While we talk about the “community of the baptized” and the “priesthood of all believers,” I still don’t think a parish can thrive without strong clergy leadership. Yes, it takes an entire congregation working together with a common mission for sustainable, long-term growth and vitality but a lack of clergy leadership can do irreparable damage to a congregation. Some priests are natural leaders but I think leadership skills can also be learned and if we’re not focusing on leadership skills in the training of clergy we’re failing the people of God.
It’s not enough of a mission to proclaim “Services at 8 & 10 am” and “All are welcome.” Yet that’s precisely what so many of our parishes do. In this spiritual environment, opening the doors a couple times a week isn’t a compelling reason for people to enter — and they won’t. A passive approach to church growth that expects people to come in and stay because “we’re friendly” is no longer viable. It’s one thing to open the front doors and wait for people to show up. It’s quite another to fling the doors open wide in welcome and actively invite people into vibrant community. Congregations that don’t actively seek to share the Good News of the Gospel with others will eventually whither away. Even the True Vine needs some occasional pruning.
Thus, while no one wants to see a church close, I also don’t have a problem with it. Not because it isn’t painful and emotionally gut-wrenching for those involved but because I believe in Resurrection. Sometimes death must occur in order for Resurrection to take root — and that’s the truth at the heart of the Christian faith.

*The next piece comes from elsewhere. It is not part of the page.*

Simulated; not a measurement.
{"formula": "CrN", "space_group": "Pmmn", "property": "the elastic constants, and the bulk, shear and Young's moduli", "method": {"name": "small strains, starting from the crystal as relaxed in vdW-DF3-opt2", "program": "VASP 6.6.1", "run_in": "vdW-DF3-opt2", "as_run": ["VASP strained the relaxed crystal, in vdW-DF3-opt2."], "by_quantity": ["elastic constant C₁₁, elastic constant C₁₂, elastic constant C₁₃, elastic constant C₃₃, elastic constant C₄₄, elastic constant C₆₆: vdW-DF3-opt2; in the listed cell's axes, as a mean over any domains of the calculated Pmmn structure"], "in_general": "The cell is strained slightly along each independent direction, its atoms are relaxed, and the elastic constants are read from the stresses, in the ground state's own method and magnetic order. The moduli are Hill's means for a dense polycrystal at 0 K. They say how a perfect crystal gives at first, and nothing of when it yields or breaks. Our DFT code, VASP or ABINIT gives the forces and stresses, and our own scripts fit the constants to them. Outside our DFT code they also relax the atoms, and they correct VASP's stress for its cutoff."}, "notes": ["VASP strained the relaxed crystal, in vdW-DF3-opt2."], "values": {"bulk_modulus_in_GPa": 266, "shear_modulus_in_GPa": 154, "Young's_modulus_in_GPa": 386}, "structure": {"origin_choice": 2, "cell": {"a": 2.979, "b": 4.052, "c": 2.834}, "sites": [["Cr", "2a", 0.25, 0.25, 0.2022], ["N", "2b", 0.25, 0.75, 0.2877]], "relaxed_in": "vdW-DF3-opt2", "starting_structure": "a measured one from the Crystallography Open Database"}, "notes_on_the_results": {"notes": ["Elastic constants in GPa (atoms relaxed under strains of about 2%, x along a and y in the plane of a and b): C₁₁ = 553, C₁₂ = 106, C₁₃ = 215, C₂₂ = 537, C₂₃ = 106, C₃₃ = 456, C₄₄ = 88.8, C₅₅ = 241, C₆₆ = 121.", "A polycrystal, by Hill's mean: bulk modulus 266 GPa, shear modulus 154 GPa, Young's modulus 386 GPa, Poisson's ratio 0.26."]}, "run_times": {"this_calculation": ["The learned potential PET-OMat, finite-difference Hessian to precondition DFT's relaxation, 7 runs (8 atoms): 9 s each on 4 vCPUs (AMD EPYC), summing to 63 s.", "VASP, vdW-DF3-opt2 relaxation in a fixed cell for the elastic constants, 7 runs (8 atoms, 4,692 k-points, spin-polarised): from 30 min (2 steps) to 4.6 h (7 steps) on 16 vCPUs, summing to 20 h.", "Together these used 321 vCPU-hours."]}}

Okay, I’ll say one thing about the liturgy; I can’t help myself. I won’t go into details since I don’t really get it but a thing (spool?) of yarn was involved. It started at the front of the congregation and then wound around to every person before returning to the front. Then we sang “The Tie that Binds.” Interconnectedness? Knitting a scarf? I’m not sure.
I do wish the best for the few remaining parishioners at Trinity, Weymouth. I pray they will eventually feel the power of the Resurrection through this experience of congregational death. And that they will soon find a parish out of which they can continue to live out their baptismal vows.